» TASK INSTRUCTIONS: Below are some records. Return exactly the lines from the one with "With PBEsol on" to the one with "r2SCAN meta-GGA gives tin", and nothing else.

» RECORDS FOR THIS EXERCISE:
DFT results

Within r2SCAN, lithium monophosphide (space group No. 14) is found to have a shear modulus of 29 GPa and a Young's modulus of 70 GPa.

Ti5VCrBi (space group No. 160) was studied in PBEsol, where its shear modulus equals 46 GPa and its Young's modulus equals 123 GPa.

MgBe8C3N2 (space group No. 119) was studied in r2SCAN, where its shear modulus equals 170 GPa and its Young's modulus equals 393 GPa.

SmScFe2Si2 (space group No. 129) was studied in r2SCAN, where its shear modulus equals 53 GPa and its Young's modulus equals 133 GPa.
First-principles data

With PBEsol on r2SCAN geometries, we obtain for one impact of a neutral 25 eV Ar atom on (2×1)-reconstructed silicon (100) surface with one chlorine atom bonded to each dimer atom (incident along the normal, on a line that passes 0.51 Å from Cl 1.9 Å above the top and 0.27 Å from Si at the top, slab at 0 K, at the moment of the greatest force on the projectile) (remark: not checked against measurements; one trajectory, not a mean) a potential energy U, with U = 0 for the slab at rest and the projectile infinitely far away of 11.47 eV.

According to MS2, CsCl-type TmCd (Pm$\bar{3}$m) has a longitudinal wave velocity v$_{l}$ of 3.38 km/s, a transverse acoustic velocity of 1.80 km/s and a Debye temperature θ$_{D}$ of 201 K.
According to r2SCAN+D3, hexagonal HfB$_{2}$ has a C$_{33}$ of 470 GPa, a C$_{44}$ of 279 GPa and a C$_{66}$ of 285 GPa.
r2SCAN meta-GGA predicts that TaV2Si6 (C222) (at 5 GPa) has a distance from Ta to its farthest first-shell neighbor of 2.680 Å and a ΔV/V0 of -2.495 %.

r2SCAN meta-GGA gives tin tantalum oxide (SnTaO₃) (C2) ((100) in-plane biaxial strain of +0.8%) a distance from Ta to its farthest first-shell neighbor of 2.023 Å and an εzz (z normal to the (100) plane) of -0.697 %.

DFT (PBEsol) predicts that tantalum oxide (Ta₂O₅) (Pmmn) has a distance from Ta to its farthest first-shell neighbor of 2.195 Å.

r2SCAN meta-GGA predicts that tantalum rhodium gold antimonide (Ta₁₂RhAuSb₂) (Pmm2) has a distance from Ta to its farthest first-shell neighbor of 3.240 Å.

r2SCAN meta-GGA gives Ta2Zn (Fmmm) (+1% uniaxial strain along [010]) a distance from Ta to its farthest first-shell neighbor of 3.537 Å and an average lateral strain of -0.299 %.

HSE06 hybrid DFT gives TaSrNO₂ (Pmc2₁) (ε_[010] = +2%, uniaxial) a distance from Ta to its farthest first-shell neighbor of 2.292 Å and an average lateral strain of -0.389 %.

r2SCAN meta-GGA gives YTaO4 (Cmc21) (-3% uniaxial strain along [001]) a distance from Ta to its farthest first-shell neighbor of 2.104 Å and an average lateral strain of 0.730 %.

r2SCAN meta-GGA gives Ta3Rh5 (Cmmm) (-2.4% biaxial strain in the (010) plane) a distance from Ta to its farthest first-shell neighbor of 3.050 Å and an εzz (z normal to the (010) plane) of 2.783 %.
- monoclinic Sc₆SiC₂I₆ (space group C2/m, monoclinic): rev-vdW-DF2 average volume per atom 24.5 Å³/atom
- orthorhombic In₄SnSb₂Se (space group Ama2, orthorhombic): DFT-PBEsol average volume per atom 33.7 Å³/atom
- Ba2PtCuSb2 (space group P-6m2), +3% biaxial strain in the (0001) plane: MACE-MPA-0 (machine-learned potential) average volume per atom 30.9 Å³/atom
- cubic TiFe₄Ir (space group F4̄3m, cubic): MACE-MPA-0 (machine-learned potential) average volume per atom 12.8 Å³/atom
- TaNbAu6Zn4 (space group P4/mmm), at 15 GPa: DFT-PBEsol average volume per atom 14.7 Å³/atom
- TiMoSi6C8 (space group R3m), at 5 GPa: PET-OMat-S (machine-learned potential) average volume per atom 10.9 Å³/atom
- GeSi7 (space group Cm), -0.8% biaxial strain in the (010) plane: MACE-MPA-0 (machine-learned potential) average volume per atom 20.5 Å³/atom
- Hf2B3 (space group Cmcm): DFT-r2SCAN average volume per atom 11.0 Å³/atom
- rhombohedral LiUO₃ (space group R3̄c, rhombohedral): DFT-r2SCAN average volume per atom 12.8 Å³/atom
- tetragonal AgZnTe₂ (space group I4̄2d, tetragonal), +3% axial strain in the [110] direction: DFT-PBEsol average volume per atom 28.9 Å³/atom
- KCdCO3F (space group P-6m2): DFT-PBEsol average volume per atom 14.0 Å³/atom; vs experiment: volume 14.44 Å³/atom (293 K, diffraction)
- trigonal W₂MoSe₂Te₄ (space group P3m1, trigonal): rev-vdW-DF2 average volume per atom 24.5 Å³/atom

At the HSE06 level, Hf3Zn5 [Pmmm, orthorhombic] shows a density of electronic states g(E) within roughly 0.2 eV on either side of the Fermi level of 0.417 states/eV per atom.

At the HSE06 level, Sn2ZrSe5Te [P3m1, trigonal] shows a density of electronic states g(E) within roughly 0.2 eV on either side of the Fermi level of 0.092 states/eV per atom.

At the r2SCAN level, CoVO4 [Cmmm, orthorhombic] (biaxially strained by +2% in the (100) plane) shows a density of electronic states g(E) within roughly 0.2 eV on either side of the Fermi level of 0.367 states/eV per atom and a mean in-plane stress σ∥ (positive = tensile) of 11.56 GPa.

At the r2SCAN level, MnAu3 [Pm-3m, cubic] (remark: not the ground state) shows a density of electronic states g(E) within roughly 0.2 eV on either side of the Fermi level of 0.382 states/eV per atom, a mean Fermi speed of 9.013 10⁵ m/s, a degree of spin polarisation around EF of -25.84 % and a maximum site-projected spin moment of 4.370 μ_B.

Mn2NiSr (R3m) | PBEsol (remark: not the ground state) | total magnetic moment per atom: 1.44 Bohr magnetons per atom
CoFeRe (P3m1) | HLE17 | total magnetic moment per atom: 1.44 Bohr magnetons per atom
Mn3Nb2Ti (P4/mmm), under uniaxial strain of +1% in the [100] direction, other dimensions fixed | AM05 | total magnetic moment per atom: 0.08 Bohr magnetons per atom
Ti3Cu4 (I4/mmm), -1% uniaxial strain along [001] | PBEsol+SOC | total magnetic moment per atom: 0.05 Bohr magnetons per atom
Ag2CoSnTe4 (I-42m) | PBEsol+SOC (remark: not the ground state) | total magnetic moment per atom: 0.32 Bohr magnetons per atom
CoNbNiSi2 (I-4m2) | HSE06 | total magnetic moment per atom: 0.39 Bohr magnetons per atom
CrH5Rb2 (P4/mmm) | HSE06 (remark: not the ground state) | total magnetic moment per atom: 0.38 Bohr magnetons per atom
Cu2O6SnTi (Pmm2) | v2-sregTM (remark: not the ground state) | total magnetic moment per atom: 0.20 Bohr magnetons per atom
AgCuMn2O4 (P-6m2) | optB86b-vdW (remark: not the ground state) | total magnetic moment per atom: 1.00 Bohr magnetons per atom
dimanganese arsenide (P4/nmm) | AM05 | total magnetic moment per atom: 1.62 Bohr magnetons per atom
CoNi2 (I4/mmm), +1% biaxial strain in the (001) plane | LDA | total magnetic moment per atom: 1.01 Bohr magnetons per atom
antiperovskite tetramanganese nitride (Pm-3m), pressure: 6 GPa | PBEsol | total magnetic moment per atom: 0.32 Bohr magnetons per atom [observed: Mn4N (Pm-3m) at ambient pressure: saturation moment per atom 0.2 μB (0 K)]
FePb2 (Fmmm) | LDA | total magnetic moment per atom: 0.00 Bohr magnetons per atom
Ga2LaTi2 (I4/mmm) | r2SCAN+SOC | total magnetic moment per atom: 0.47 Bohr magnetons per atom
Au2EuP2Sr (Imm2), constrained to the SrCaAu2P2 lattice | HSE06 | total magnetic moment per atom: 1.17 Bohr magnetons per atom
In2NOTi6 (Fm-3m) | r²SCAN | total magnetic moment per atom: 0.50 Bohr magnetons per atom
When SnO2 (space group P3221) is calculated with HSE06@PBE, the calculated smallest direct gap is 3.429 eV. As measured, SnO2 (P42/mnm) has a band gap of 3.7 eV (n-type).
When InGa5N5Sb (space group P3m1) is calculated with DFT (PBE), the density of states N(E) averaged over approximately EF ± 0.4 eV is 0.106 states/eV per atom.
Simulation summary

According to rigid-ion Morse (force field), ilmenite zinc metastannate (+0.5% (0001) biaxial strain) has an average volume per atom of 11.3 Å³ per atom.
At the DFT-PBEsol level, TiPtSiP (P4/nmm) shows a formation enthalpy of -0.59 eV/atom.
At the SevenNet-l3i5 (machine-learned potential) level, Pb2NiWO6 (Fm-3m) shows an average volume per atom of 13.1 Å³ per atom.
According to DFT-PBE, TiWAl2Co2 (Imm2) has a lattice parameter a of 4.874 Å, a lattice parameter b of 4.957 Å, a lattice parameter c of 6.629 Å, a D_calc of 8.368 g/cc and a ⟨dNN⟩ of 2.509 Å.
According to DFT-PBE, In2Sn5 (C2/m) (-1% uniaxial strain along [100]) has a calculated E_gap of 0.00 eV.
At the vdW-DF-cx level, Ge3C (#115) shows a formation enthalpy of 0.51 eV/atom.
At the DFT-PBEsol level, VLi7O6 (#146) shows a hole effective mass mh* harmonically averaged over directions of 1.074 m_e.
According to DFT-r2SCAN, BAlN2 (#115) (-0.5% (001) biaxial strain) (remark: doubtful) has a hole effective mass mh* harmonically averaged over directions of 0.713 m_e.
According to DFT (LDA), ZrCl4 (P2/c) (-4.5% uniaxial strain along [010]) (remark: doubtful) has a CBM effective mass of 3.11 m_e.
At the MACE-MPA-0 (machine-learned potential) level, NbAlPbLaO6 (#216) (under 5 GPa pressure) shows an average volume per atom of 12.1 Å³ per atom.
At the DFT-PBEsol level, SnSi3C2Ge2 (Pmm2) (-1.2% biaxial strain in the (100) plane) shows a first-shell C bond distance (max.) of 2.032 Å and an εzz (z normal to the (100) plane) of 0.886 %.
According to PBE0@PBE, a sheet of ordered Sb2Se2.5S0.5 (uniaxial strain εyy = +1.6%, y in-plane and ⊥ shortest lattice vector) has a calculated E_gap of 2.12 eV.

## MnP-type nickel monosilicide in Pnma, Ge-on-Ni substitution (Ge(Ni))
GGA-PBEsol results
remark: not checked against measurements
hydrostatic strain-induced shift in formation energy at ΔV/V = -1.5%: 144 meV
hydrostatic strain-induced shift in formation energy at ΔV/V = +1.5%: -143 meV
ΔEf at -2% biaxial strain in the (001) plane: 269 meV
ΔEf at +2% biaxial strain in the (001) plane: -347 meV
formation energy relative to the unstrained crystal at -1% strain under [100] uniaxial stress: -5 meV
formation energy relative to the unstrained crystal at +1% strain under [100] uniaxial stress: -3 meV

First-principles data

AgAlCu<sub>2</sub> (Pm), ε_[010] = +1.2%, uniaxial
functional: r²SCAN
cell parameter a: 4.505 Å
lattice parameter b: 2.813 Å
lattice parameter c: 8.957 Å
mass density: 7.856 g cm⁻³
mean nearest-neighbor separation: 2.576 Å
shortest Cu–neighbor distance in the first coordination shell: 2.519 Å

In2Ga2BAs5 (R3m), -4.5% biaxial strain in the (0001) plane, other dimensions held
functional: PBEsol
N(E) within ~0.2 eV of E<sub>F</sub>: 0.079 states/eV per atom
strain energy per atom: 49.69 meV/atom
direction-averaged in-plane stress σ<sub>ip</sub> (positive for tension): -8.367 GPa

O<sub>8</sub>V<sub>2</sub>Zn<sub>3</sub> (R-3m)
functional: LDA
theoretical minimum direct energy gap: 2.904 eV
lab value: O8V2Zn3 (Cmce): band gap = 2.96 eV (powder, UV-vis absorption edge with integrating sphere)

Ir<sub>2</sub>Si<sub>3</sub> (P-4c2)
functional: PBEsol
formation energy from the elements: -0.4 eV/atom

DFT results

Calculations on Cu grain boundary (Σ5, twist, (100)) with PET-MAD (a learned potential) yield a grain-boundary free volume of 0.289 Å.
{"formula": "C8H6ClN3O", "sg": "P-1", "xc": "r2SCAN+rVV10", "E(VB) − E(VB−1) [eV]": 0.16}
{"formula": "Hf2Pd9Zn", "sg": "P4/mmm", "xc": "r2SCAN", "Fermi-level density of states g(EF) in the presence of SOC [per eV per atom]": 0.49}
{"formula": "Sc3Pt4In", "sg": "R-3m", "xc": "r2SCAN", "unscreened free-carrier plasma energy ħω_p [eV]": 5.27, "smallest principal value of unscreened ħω_p [eV]": 5.10, "first (lowest) plasmon energy [eV]": 12.26, "−Re(ε)/Im(ε) at a wavelength of 633 nm": 0.84, "solar absorptivity of the opaque material [%]": 35, "daylight transmittance of a 10 nm film [%]": 51}
{"formula": "C22H42Si2", "sg": "P-1", "xc": "r2SCAN+rVV10", "minimum C–H interatomic distance [angstrom]": 1.09, "shortest C–C bond length [angstrom]": 1.22, "minimum Si–C interatomic distance [angstrom]": 1.84}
{"formula": "ThTaN3", "sg": "Pnma", "xc": "r2SCAN meta-GGA", "highest vibration at Γ, without the longitudinal shift [cm⁻¹]": 883}
{"formula": "La4Mn3I", "sg": "Im-3m", "xc": "DFT (PBE)", "formation energy [eV/atom]": 0.1}
{"formula": "Li3Rh4B4", "sg": "P-1", "xc": "r2SCAN meta-GGA", "magnetic moment [μB/atom]": 0.0}
{"formula": "CoMnO2", "sg": "Pna21", "xc": "r2SCAN+U+rVV10", "volume [Å³/atom]": 12}
{"formula": "Co4Cr16O39", "sg": "Pmm2", "xc": "r2SCAN+U", "remark": "the magnetic order is undecided", "magnetic moment [μB/atom]": 0.4}
{"formula": "Ba2SrMoO6", "sg": "P21/c", "xc": "HSE06 hybrid DFT", "calculated least direct gap [eV]": 3.69}
{"formula": "K3FeTe2O9", "sg": "P63/mmc", "xc": "HSE06 hybrid DFT", "largest atomic moment [μB]": 4.10, "magnetisation [T]": 0.00}
{"formula": "Zr2Nb3Si4", "sg": "P21/c", "xc": "r2SCAN meta-GGA", "formation energy [eV/atom]": -0.9}
{"formula": "SrNi2B2", "sg": "C2/c", "xc": "r2SCAN meta-GGA", "calculated band gap [eV]": 0.0}
{"formula": "rubidium hexafluorobismuthate (RbBiF6)", "sg": "P312", "xc": "HSE06 hybrid DFT", "calculated band gap [eV]": 5.9}
{"formula": "CsTl2GaF6", "sg": "Cm", "xc": "HSE06 hybrid DFT", "magnetic moment [μB/atom]": 0.0}
{"formula": "MnCo4Al8", "sg": "I4/mmm", "xc": "r2SCAN meta-GGA", "volume [Å³/atom]": 13}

» YOUR SOLUTION:
With PBEsol on r2SCAN geometries, we obtain for one impact of a neutral 25 eV Ar atom on (2×1)-reconstructed silicon (100) surface with one chlorine atom bonded to each dimer atom (incident along the normal, on a line that passes 0.51 Å from Cl 1.9 Å above the top and 0.27 Å from Si at the top, slab at 0 K, at the moment of the greatest force on the projectile) (remark: not checked against measurements; one trajectory, not a mean) a potential energy U, with U = 0 for the slab at rest and the projectile infinitely far away of 11.47 eV.

According to MS2, CsCl-type TmCd (Pm$\bar{3}$m) has a longitudinal wave velocity v$_{l}$ of 3.38 km/s, a transverse acoustic velocity of 1.80 km/s and a Debye temperature θ$_{D}$ of 201 K.
According to r2SCAN+D3, hexagonal HfB$_{2}$ has a C$_{33}$ of 470 GPa, a C$_{44}$ of 279 GPa and a C$_{66}$ of 285 GPa.
r2SCAN meta-GGA predicts that TaV2Si6 (C222) (at 5 GPa) has a distance from Ta to its farthest first-shell neighbor of 2.680 Å and a ΔV/V0 of -2.495 %.

r2SCAN meta-GGA gives tin tantalum oxide (SnTaO₃) (C2) ((100) in-plane biaxial strain of +0.8%) a distance from Ta to its farthest first-shell neighbor of 2.023 Å and an εzz (z normal to the (100) plane) of -0.697 %.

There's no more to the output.